Select Page

Ask any online retailer what they would like to perfect about their business and the chances are most, if not all will tell you the same thing: customer affinity.

It’s the oldest rule in the retail book, yet it is always changing. The core principle of keeping your customers happy, engaged and loyal is fundamental to the business of retailing; the means and methods change with the times.

Cue one of the most important trends of the 21st century: direct to consumer (DTC) retailing. In an age when brands and consumers can interact over multiple media and platforms, instantly, directly, socially, even personally, the potential for sales conversion is huge, and retailers know it.

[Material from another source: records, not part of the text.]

{"compound": "Cu2MoS4", "space_group": "I-42m", "method": "ML-r2SCAN+rVV10", "valence-band hole effective mass [m_e]": 1.2}
{"compound": "CuBe4AlO6", "space_group": "R-3m", "method": "ML-r2SCAN+U", "valence-band hole effective mass [m_e]": 3.0}
{"compound": "Li2MgSiTe3Se", "space_group": "Pna21", "method": "ML-r2SCAN", "valence-band hole effective mass [m_e]": 0.9}
{"compound": "Sn4SeS3", "space_group": "Pmn21", "method": "ML-r2SCAN+rVV10", "valence-band hole effective mass [m_e]": 0.4}
{"compound": "Ba2Ni(OH)6", "space_group": "P21/c", "method": "ML-r2SCAN+U", "valence-band hole effective mass [m_e]": 12}
{"compound": "Hg3BOF7", "space_group": "P-1", "method": "ML-r2SCAN", "valence-band hole effective mass [m_e]": 4}
{"compound": "In3OBr7", "space_group": "P3m1", "method": "ML-r2SCAN+rVV10", "valence-band hole effective mass [m_e]": 4}
{"compound": "SrGa2Te4", "space_group": "P4/nbm", "system": "carriers: holes", "method": "ML-HSE06 with spin-orbit coupling where it matters, averaged at 300 K, over all directions", "avg. m_h* at the HSE06 level [m_e]": 0.5}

In2H7C11N9 (space group C2/m)
functional: ML-GW (G0W0 from r2SCAN)
estimated minimum direct band gap with spin-orbit coupling: 5.74 eV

| crystal | symmetry | system | method | remark | result |
|---|---|---|---|---|---|
| Nb2O12Ti3Zn2 | P21/c, no. 14 | - | ML-HSE06 | - | static relative permittivity 36.7 |
| tetragonal TaNi2(001)/hexagonal NbN(10-10) stack | - | - | ML-r2SCAN+rVV10 | this method failed a lab check | separation work 3.55 J m-2 |
| NiTe2 contact to 1L Sb2Te3 | - | - | ML-r2SCAN+rVV10 | - | W_ad (unrelaxed) 0.31 J m-2 |
| C15H14N4O | P21, no. 4 | neutral missing carbon atom, C-rich growth conditions | ML-r²SCAN | - | defect formation energy 0.20 eV |
| Mo3O12Sb2 | Pbcn, no. 60 | - | ML-r²SCAN | - | shear modulus G 13.0 GPa |
| BeS2Zn | I-42d, no. 122 | temperature: 300 K | ML-r²SCAN | - | lattice thermal conductivity without isotope scattering 21.9 W/m-K |
| amorphous Si66Mg22Ti12 oxynitride with 31% N | - | - | an ML model of a learned potential | - | volumetric mass density 2.77 g/cm3 |
| Co2LaSi4Y | Pm, no. 6 | (1 0 -1) slab | ML-RPBE | - | RPBE-calculated adsorption energy E_ads for CO -1.74 eV |
| DyFe4Te4 | Cmmm, no. 65 | - | ML-r2SCAN+rVV10 | - | formation enthalpy -0.34 eV atom⁻¹ |
| Hf-Sb-Te-Se glass (27 at.% Sb, 18 at.% Te and 15 at.% Se, balance Hf) | - | - | ML-r2SCAN+rVV10 | a learned potential made the glass | per-atom formation energy -0.60 eV atom⁻¹ |
| W4Tc | I4/m | (001) surface | ML-r²SCAN | - | surface energy γ 3.51 J m-2 |
| ordered IrIn0.5Ga0.5 | Fm-3m, no. 225 | (1 1 0) slab | ML-RPBE | - | energy of sulfur adsorption with the revised Perdew–Burke–Ernzerhof (RPBE) functional -1.25 eV |
| amorphous Au77P23 | - | - | ML-r²SCAN | a learned potential made the glass | per-atom formation energy 0.00 eV atom⁻¹ |
| Hf4Ni9Sc2V15 | Cm, no. 8 | - | ML-r²SCAN | - | formation enthalpy -0.18 eV atom⁻¹ |
| Al4C3 | R-3m, no. 166 | (01-12) slab | an ML model of the study of adsorption in HSE06 (starting from r2SCAN's structures) | - | adsorption energy E_ads of COOH calculated with the HSE06 hybrid functional -1.64 eV |
| Au3IO4 | P2, no. 3 | - | ML-HSE06 | - | formation enthalpy 0.00 eV atom⁻¹ |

formula; space group; method; elastic stiffness constant C12 [GPa]
TiPt5Zn2; P4/mmm; ML-r²SCAN; 166
Ga₃In₈Ba₃; No. 12; ML-r²SCAN; 31
Ag₅Cr₁₅Y₃₂Sb₄; No. 123; ML-r²SCAN; 34
NaTiGe₅Rh₂; No. 83; ML-r²SCAN; 66
Au₃AlTi₄; No. 194; ML-r²SCAN; 114
TaMo2Te6; C2/m; ML-r²SCAN+rVV10; 18
PuBN₂; No. 167; ML-r²SCAN; 110
Tb₃Ti₂H₃PtO₁₂; No. 2; ML-r²SCAN; 79
CH₂LiF; No. 4; ML-r²SCAN+rVV10; 15
InSrGe₄N₇; No. 186; ML-r²SCAN; 111
InBa₃Te₂O₉; No. 164; ML-r²SCAN; 84
Ru₂Pd₅Sn₂V₃Mn; No. 65; ML-r²SCAN; 116
Ba2ErCr4O8; Cmmm; ML-r²SCAN; 84
La3PtGe2; Pnma; ML-r²SCAN; 46
CuSn₂SbS₄; No. 121; ML-r²SCAN; 39
Sr4ZnNb3O12; Im-3m; ML-r²SCAN; 106
Rh₂Co₁₈Ga₉Ta₃Sc₈Sr₆; No. 156; ML-r²SCAN; 58
DyFe₉BRh₁₆; No. 139; ML-r²SCAN; 150
Ga₄Ru₄Mg₃; No. 217; ML-r²SCAN; 94
Ba2LaInBi4; P2/m; ML-r²SCAN+rVV10; 25
Au₂Se₃; No. 148; ML-r²SCAN; 31
In₂Mg₂Tb; No. 139; ML-r²SCAN; 35
HfSnF₆; No. 2; ML-r²SCAN+U; 4
Ge₂InP; No. 122; ML-r²SCAN; 45
AlRu₂YSi; No. 129; ML-r²SCAN; 136
In₂Ni₃Zr; No. 164; ML-r²SCAN; 114
AlBiCa₄; No. 123; ML-r²SCAN; 15
Cr₅Zr₄; No. 12; ML-r²SCAN; 52
In₃Mg₄Nb; No. 139; ML-r²SCAN; 34
SrCa₃P₄Ru₂; No. 122; ML-r²SCAN; 47
Bi₂LiO₃F; No. 11; ML-r²SCAN; 33
Bi₄Ca₄Ba₅B₄S₉; No. 139; ML-r²SCAN+rVV10; 30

compound, functional, valence band offset E_v(AlSb) − E_v(MgS) [eV]
AlSb(110)/hexagonal MgS(0001)A interface, ML-r2SCAN+rVV10 with HSE06 band edges, 2.5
Compound  Symmetry  System  Functional  Remark  Result
Bi₃Ta₁₂AlO₃₆  Cm, No. 8  (111̄)-oriented surface  ML-r²SCAN  -  surface energy γ 0.98 J m⁻²
K₃NdV₂O₈  P2₁/m, No. 11  K hopping between interstitial positions, ion charge: 2, path: the easiest  ML-r²SCAN on a learned potential's paths  -  migration energy barrier 0.20 eV
AgNi(BO₄)₂  C2/m, No. 12  -  ML-r²SCAN  -  estimated E_g 0.10 eV
CaInAlSe₄  I4̄, No. 82  neutral In monovacancy (V_In), in the indium-rich limit  ML-r²SCAN+rVV10  -  formation energy E_f 4.14 eV
BaPdAs  P2₁3, No. 198  -  ML-r²SCAN  -  modulus of rigidity (G) 21.4 GPa
CdZnP₄  P4₁, No. 76  -  ML-HSEsol  -  static relative permittivity 9.9
CrB-type TaB (111)/tetragonal BaO₂ (110), lattice match 3  -  -  ML-r²SCAN+rVV10  this method failed a lab check  work of separation per unit area 3.14 J m⁻²
CsRb2Al3Hg6Se12  P-1  -  ML-HSE  -  estimated E_g 2.15 eV
Y₄ZrV₂Ga₆Pd₉  C2/m, No. 12  -  ML-r²SCAN  -  modulus of rigidity (G) 44.6 GPa
Sr₃Ni₆Pd₈Pt₂  P6₃/mmc, No. 194  -  ML-r²SCAN  -  free-carrier plasma frequency 2.99 eV
Sn₈Se₄S₃O  P2₁, No. 4  -  ML-r²SCAN+rVV10  -  modulus of rigidity (G) 16.3 GPa
K₄Ru₂OCl₁₀  I4/mmm, No. 139  -  ML-r²SCAN+rVV10  -  average electron effective mass 18.6 m_e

Properties predicted by machine learning for materials that may not exist (not simulated directly).

- TiCu2Al on Si(001), with segregated Cl: ML-r²SCAN with HSE06 band edges (remark: this method failed a lab check) Ec − EF at the interface 0.3 eV
- Si(110) covered by PtSn: ML-r²SCAN with HSE06 band edges (remark: this method failed a lab check) Ec − EF at the interface 0.7 eV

Machine-learning estimates for possibly hypothetical materials

When amorphous Al60Nb27Hf13 oxide is calculated with ML-r2SCAN+rVV10 (remark: a learned potential made the glass), the E-modulus is 133 GPa.

We ran ML-r2SCAN+rVV10 on amorphous Zr56Sc44 oxynitride with 44% N (remark: a learned potential made the glass) and found that its E-modulus is 148 GPa.

We ran ML-r2SCAN+rVV10 on glassy Si-Al-Y-O-N (cation ratio Si:Al:Y = 53:41:6, N/(N+O) = 0.71) (remark: a learned potential made the glass) and found that its E-modulus is 202 GPa.

When glassy La-Hf-O-N (cation ratio La:Hf = 95:5, N/(N+O) = 0.65) is calculated with ML-r2SCAN+rVV10 (remark: a learned potential made the glass), the E-modulus is 64 GPa.

We ran ML-r2SCAN+rVV10 on glassy Ta–As–Se (25 at.% Ta, 43 at.% As and 32 at.% Se) (remark: a learned potential made the glass) and found that its E-modulus is 43 GPa.

When amorphous Zr60Sr25Ge15 oxide is calculated with ML-r2SCAN+rVV10 (remark: a learned potential made the glass), the E-modulus is 98 GPa.

When glassy Hf–O (71 at.% Hf and 29 at.% O, mass density 2.630 g cm⁻³) is calculated with ML-r2SCAN+rVV10 (remark: a learned potential made the glass), the E-modulus is 158 GPa.

When glassy yttrium silicon titanium oxide (Si/(Y+Si+Ti) = 0.16, Ti/(Y+Si+Ti) = 0.08) is calculated with ML-r2SCAN+rVV10 (remark: a learned potential made the glass), the E-modulus is 109 GPa.

When glassy Co–Fe–Si–B (37 at.% Co, 17 at.% Fe, 29 at.% Si and 17 at.% B) is calculated with ML-r2SCAN (remark: a learned potential made the glass; the modulus is about 15% above a fully relaxed glass's), the E-modulus is 193 GPa.

When amorphous Se71In17Ge12 oxide is calculated with ML-r2SCAN+rVV10 (remark: a learned potential made the glass), the E-modulus is 43 GPa.

We ran ML-r2SCAN+rVV10 on glassy Ti–S (9 at.% Ti and 91 at.% S) (remark: a learned potential made the glass) and found that its E-modulus is 13 GPa.

When amorphous Zn71Ga24In5 oxide is calculated with ML-r2SCAN+rVV10 (remark: a learned potential made the glass), the E-modulus is 93 GPa.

# A fitted model's guesses (not calculations)

ML-r²SCAN gives the (100) surface plane of orthorhombic GaNi (space group Cmcm) an electron work function of 4.55 eV.

ML-r²SCAN predicts that the (21-30) surface plane of trigonal Ga2Zn6AlZr3 (space group P3m1) has a surface energy σ of 1.62 J m⁻².

ML-DD-RSH-CAM predicts that a Cl atom occupying an O lattice site in monoclinic C2H8NO5P (space group P21/c) (remark: further charges may be stable) has an acceptor ionization energy (0/-) of 7.28 eV.

ML-r²SCAN predicts that amorphous Pt53W33Ca14 oxynitride with 38% N (remark: a learned potential made the glass) has a static relative permittivity of 16.1.

ML-r²SCAN gives CoTiF6 (space group Fm-3m) a formation energy from the elements of -3.17 eV per atom.

ML-r²SCAN gives the (102) surface plane of tetragonal GaK2BTe4 (space group I-4) a surface energy σ of 0.20 J m⁻².

ML-r2SCAN+rVV10 gives hexagonal Y2CS (space group P63/mmc) a shear elastic modulus of 81 GPa.

ML-DD-RSH-CAM with spin-orbit coupling gives K2Mg5CoH13 (space group C2) an estimated band gap Eg of 3.50 eV.

ML-r²SCAN predicts that triclinic Bi2Nd3BrO7 (space group P-1) (remark: without LO-TO splitting) has a highest optical phonon frequency at Γ of 634 cm-1.

ML-r2SCAN with hybrid band edges predicts that the interface between Al0.6Y0.4O1.5 and 3C-SiC (remark: a learned potential made the glass; this method failed a lab check) has a CBM of Al0.6Y0.4O1.5 relative to 3C-SiC of 2.78 eV.

ML-HSEsol gives TiSi (space group F-43m) (remark: without LO-TO splitting) a highest optical phonon frequency at Γ of 374 cm-1.

ML-r2SCAN+U predicts that Sr4FeMoO8 (space group C2/m) has a conduction-band effective mass of 1.49 mₑ.

ML-r2SCAN+rVV10 predicts that the (100) surface plane of tetragonal AlSr2O3Cl (space group I-4m2) has an ionization energy of 4.71 eV.

ML-r²SCAN predicts that melt-quenched amorphous Co0.68Fe0.32 (remark: a learned potential made the glass) has a density (d) of 8.45 g cm⁻³.

an ML model of a learned potential gives glassy tantalum silicon yttrium scandium oxynitride (Ta0.53Si0.33Y0.08Sc0.06O1.311N0.589) a mass per unit volume of 5.88 g cm⁻³.

ML-r2SCAN+rVV10 predicts that P63/mmc Ti2AlC(0001) on I-42d CuInSe2(103) (remark: this method failed a lab check) has an ideal work of separation of 3.32 J m⁻².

Estimates, from a fitted model

For each compound: ML-estimated formation enthalpy [eV/at.]; ML-estimated atomic volume [Å³]
TbPIrSO4, -2.32, 13.9
YBrO, -3.31, 20
Al2Zn3Bi2Br18, -1.05, 32
HoAl3Ga4O12, -2.93, 9.9
Ta2Al, -0.24, 17.0
K2GeCoSO7, -1.89, 14.5
Tl2CoBr4, -0.83, 32
Al3Sb, -0.04, 21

Estimates, from a fitted model

Columns: ML-estimated electron work function [eV]; ML-estimated Debye temperature θ_D [K]; ML-estimated room-temperature thermal conductivity [W/(m K)]
Nb2SnTe4, 4.49, 199, 1.22
La4Ni4Sb, 2.81, 198, 4.39
Sc0.98Nb0.02, 3.47, 341, 14.7
Ti7Zn9Cu2Se21S8, 5.35, 247, 1.24
CuBi(PS3)2, 5.31, 233, 1.17
LuAsSe, 4.60, 271, 2.81
As0.73P0.27, 4.44, 246, 6.5
La0.55Ca0.45B6, 2.76, 880, 43.0
CF3H6NSn, 4.92, 251, 1.07
Ti6Si5, 4.25, 602, 10.0
La0.3Sr0.7B6 [Pm-3m], 2.52, 818, 25.7
K0.53Cs0.47Cl, 3.51, 177, 1.43
Ba0.36Sr0.64Si2, 3.18, 349, 15.8
Ta0.6885Nb0.0765Ga2, 4.56, 363, 12.0
ErTl6, 3.84, 106, 26.8
ZnBi2O4, 5.09, 243, 1.60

Essentially, it’s about control. And it raises some fundamental questions about the relationship between a brand and its customers. Why take the risk of a retailer underselling your product among a host of rival brands when you can do the job yourself? Why place your brand rep in the hands of a middle-man who can’t possibly know it, or care for it as much as you? 

It’s the thought process that major retail brands have been through all over the world, from Nike to Apple. Pureplay ecommerce brands looking at opening physical stores have been through their own version of the dilemma: whether to relinquish control to an established bricks-and-mortar chain, or set up shop themselves. In both cases, more brands are going the DTC route – and are reaping extraordinary rewards in the process.

But is it that simple? Will consumers be happy buying direct from a manufacturer-turned-online retailer? Can an online retailer with a big brand presence simply set up shop and expect the high street to follow suit? 

Not without doing their homework, says retail consultant Richard Hyman. In his blog Hyman identifies the extent of the challenge. “No longer sharing the margin with a third party retailer is a massive attraction,” he writes. “However, a retail operating model is needed irrespective of who owns the brand. You still need to manage inventory, forecast demand and manage price and mark down effectively. To a large extent, you still need to think and act like a retailer.”

Whether they go the physical retail route, or simply pivot to selling, rather than making their products, neither move will work without the sharpest digital game to back them up.

If a brand wants to sell direct to its shoppers – or even better, its brand loyalists – it needs the perfect media on which to do it. For one brand that might mean selling direct through Instagram or Snapchat – wherever its customers are hanging out – for others, such as Naked Wines, a monthly subscription service might work best; or if you’re a Peloton, it means keeping contact through daily workouts.

Overarching to all of this is the need for the sharpest skills of customer experience management (CXM) – defined by research and consultancy firm Gartner as “the practice of designing and reacting to customer interactions to meet or exceed their expectations, leading to greater customer satisfaction, loyalty and advocacy – backed up with an intimate knowledge of a brand’s own consumer base. 

When it’s done right, the results can be that holy grail of goals for online retailers, something that transcends loyalty: brand affinity, and a solid community base. To that desirable end, brands are investing major money and expertise in solutions that will touch consumers, and establish a vital, intangible connection that leads to tangible sales.

The DTC trend has been building, and evolving, since the turn of the 21st century. As they have been for so many areas of our lives, the seismic events of 2020 have had radical impacts on the status quo, and in the case of key retail trends, been a catalyst for existing change.

With the surge in online sales that have resulted from lockdowns around the world, ecommerce markets have grown in volume, but also in the intensity of the competition for them. As a result the brands are having to do more and more to stand out. In short, they need an edge.

The solution that many are turning to, and others are perfecting, is the art of personalisation – the art of presenting every individual customer with a tailored, bespoke offering. If you want to sell direct to your consumer, you have to let your consumer speak directly to you, and be willing to listen. 

There are a number of ways that brands can do this. Not least, the use of subscription services, of which there are three broad categories: replenishment services, such as the automatic purchase and delivery of printer cartridges; access services, which grant loyal customers and subscribers access to discounts and unique deals; and, the most popular of the three, curation – the actual tailoring of products such as clothes and makeup into bespoke packages unique to each shopper.

There’s no denying that DTC retailing is hot at the moment. And for the brands that get it right, there is the potential for phenomenal sales growth, and customer affinity to be gained. But it can’t be just another retail buzzword. Cutting out the middle-man can be a lucrative move – or it can leave a big gap between brand and consumer. 

To go for the extra margins that come from direct selling is a smart move. There is little margin for error along the way.